Wednesday, October 19, 2016

Ed Wood Wednesdays: The 'Glen Or Glenda' Odyssey, Part One by Greg Dziawer

These posters weren't exactly subtle about what inspired Ed's movie.

"A lady is a lady, whatever the case may be."
-Dr. Alton (Timothy Farrell) in Glen Or Glenda

Christine Jorgensen holds the Daily News.
Born just a year and half after Ed Wood, only in the Bronx instead of Poughkeepsie, George Williamson Jorgensen likewise enlisted in the military in his late teens, having been drafted shortly after graduating high school in 1945. By 1946, both discharged, Ed began pursuing the creative life while George began pursuing Christine.

Finally, after knocking around Hollywood for a half dozen years, Ed landed his big break. A feature. And even better, impossibly, a feature about a subject through which he could Trojan Horse his own story, a plea for transvestism. We all know that's Glen or Glenda, but the rapid-fire sequence of events in getting the film to market is worth mentioning.
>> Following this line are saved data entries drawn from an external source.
Calculated properties

## Ti₂ZnGa intermetallic [P4/mmm]
LDA results
formation energy: -0.40 eV per atom

## MgPdCuGe (magnesium palladium copper germanide) [F-43m]
MACE-MPA-0 (machine-learned potential) results
formation energy: -0.33 eV per atom

## CrN2 [P-6m2]
r²SCAN results
formation energy: -0.33 eV per atom

## Pb₂CaSbBr₂Cl [P4/mmm]
r2SCAN+SOC results
formation energy: -1.13 eV per atom

## Ti₄V intermetallic [I4/m]
HSE06 results
formation energy: 0.13 eV per atom

## Cd2Cu5O7 [R3m]
MACE-MPA-0 (machine-learned potential) results
formation energy: -0.68 eV per atom

## Cs₃AuC₄N₄ [R3c]
PET-OMat-S (machine-learned potential) results
formation energy: -0.24 eV per atom

## Ca₂P₂O₇ [C2/m]
optB88-vdW results
formation energy: -2.90 eV per atom
measured: Ca2P2O7 (beta, P41): formation enthalpy = -3338.8 kJ/mol (298 K)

Crystal, Symmetry, System, Method, Magnetic moment [μB/atom]
VPbAs2Cl2, P2/m, under 0.5 GPa, r2SCAN+rVV10, 0.2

Computed values

r2SCAN gives NiSnTe2 in R-3m a resistivity at 300 K of 17.0 μΩ cm. r2SCAN predicts that Y2Cu3Zn in Cm has a resistivity at 300 K of 40.6 μΩ cm. r2SCAN gives Ta2V4C3N3 in P3m1 a resistivity at 300 K of 66.9 μΩ cm. r2SCAN predicts that Mg2Cu3Zn3 in Amm2 has a resistivity at 300 K of 7.1 μΩ cm. r2SCAN gives TaMoPt6 in P-6m2 a resistivity at 300 K of 27.7 μΩ cm. PBEsol predicts that Ti3WAl4 in C2/m has a resistivity at 300 K of 24.3 μΩ cm. r2SCAN predicts that Nb2C in P-3m1 has a resistivity at 300 K of 23.1 μΩ cm. Measurements on Nb2C (hcp, P63/mmc) find a resistivity of 65 μΩ cm (298 K). PBEsol predicts that LaZnAl3 in I-4m2 has a resistivity at 300 K of 25.8 μΩ cm. r2SCAN predicts that ZrV4W in F-43m (on the lattice of TiV4W) has a resistivity at 300 K of 113.3 μΩ cm. PBEsol gives Pt in Fm-3m (+1% uniaxial strain along [001]) a resistivity at 300 K of 7.9 μΩ cm. As measured, unstrained Pt (Fm-3m) has a resistivity of 10 μΩ cm (bulk). PBEsol gives La2PdCuZn4 in Amm2 a resistivity at 300 K of 40.8 μΩ cm. PBEsol predicts that Zr2MgAl in Cmmm (at the lattice parameters of Zr2ZnAl) has a resistivity at 300 K of 28.9 μΩ cm.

It's even worth opening a new Odyssey, and sharing a key document that, already in early 1953, months before Glen or Glenda was even released, reveals Ed's awareness as Outside Artist.

"EX-GI BECOMES BLONDE BEAUTY": That Daily News headline from December 1, 1952 started it all, launching Christine Jorgensen into the staid 1950s, where she remained celebrated and, owing to her class and wit, rarely derided. Her return to the United States from Sweden, landing at Idlewild Airport (now JFK) in Queens—the busiest international air passenger gateway in the US at the time—was the largest press gathering to date. She was, for a spell, arguably the most famous woman in the world.
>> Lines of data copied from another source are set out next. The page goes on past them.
Calculated properties

Ga2 In1 P3 [P3m1]; GGA-PBEsol; G_VRH 43.55 GPa; Hill-averaged Young's modulus 109.8 GPa; C11 139.6 GPa; C12 45.69 GPa; C13 40.00 GPa
AgCu2Ni [F-43m], on the lattice of AgCu2Al; GGA-PBE; calculated band-gap energy 0.0 eV
AgCuNiBi [F-43m], on the lattice of AgCuNiSn; WC; net magnetic moment μ 0.0 μB/atom
As1 Bi1 Ga1 In1 [P3m1], +1% biaxial strain in the (11-20) plane; DFT-LDA; length of lattice vector a 4.346 Å; cell length c 7.194 Å; ρ_calc 6.667 g cm⁻³; mean nearest-neighbour (NN) spacing 2.565 Å; shortest In–neighbor distance in the first coordination shell 2.639 Å; longest In bond length in the first coordination shell 2.889 Å
O9 Pb3 Sn1 Ti2 [Pmm2]; SevenNet-l3i5 (machine-learned potential); G_VRH 30.26 GPa; Hill-averaged Young's modulus 77.99 GPa; ν (Hill average) 0.289; longitudinal wave speed cL in a polycrystal 3.712 km s⁻¹; S-wave velocity of the polycrystalline material 2.023 km s⁻¹; Debye temperature (elastic) 274.4 K
Al1 Bi1 Ga1 Sb1 [P3m1]; WC; ΔEf 0.0 eV atom⁻¹
Ga2AsSb [P3m1]; revPBE; cell volume per atom 28 Å³/atom
Al1 Ga2 O6 Sc1 [R3], -1.5% biaxial strain in the (0001) plane; HSEsol; calculated band-gap energy 5.6 eV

Beating just about everyone to the punch, low-budget exploitation film producer George Weiss hired a hungry young Ed Wood to write and direct Glen or Glenda, a film intended to cash in on the Christine Jorgensen case, in early 1953. Although Wood veered far from the nominal source, he turned the assignment quickly, which was all that mattered. Inside of a week from the time that Christine landed in the States, this newspaper article credited to UPI correspondent Aline Mosby was already in syndication. The following clipping originally appeared in the February 19, 1953 edition of the Daily Herald in Provo, Utah.

"A sort of Orson Welles of low-budget pictures."

As much as I'd like to comment
...on this unbelievably early tie of Ed to Orson Welles, as kindred maverick artists by implication, as well as this early recognition of Welles' ultimate place in film history
...on the "tiny studio"
...on Ed and Martha Graham
I'll try to stop and let it speak for itself. Weiss clearly managed quick placement of a promotional piece, the content clearly provided almost if not entirely by Ed. It makes it his first (perhaps only) nationally syndicated newspaper interview.

By April, Glen or Glenda premiered across drive-ins and hardtop fleapits, adopting different titles for different regions. It continued playing these venues for a full decade.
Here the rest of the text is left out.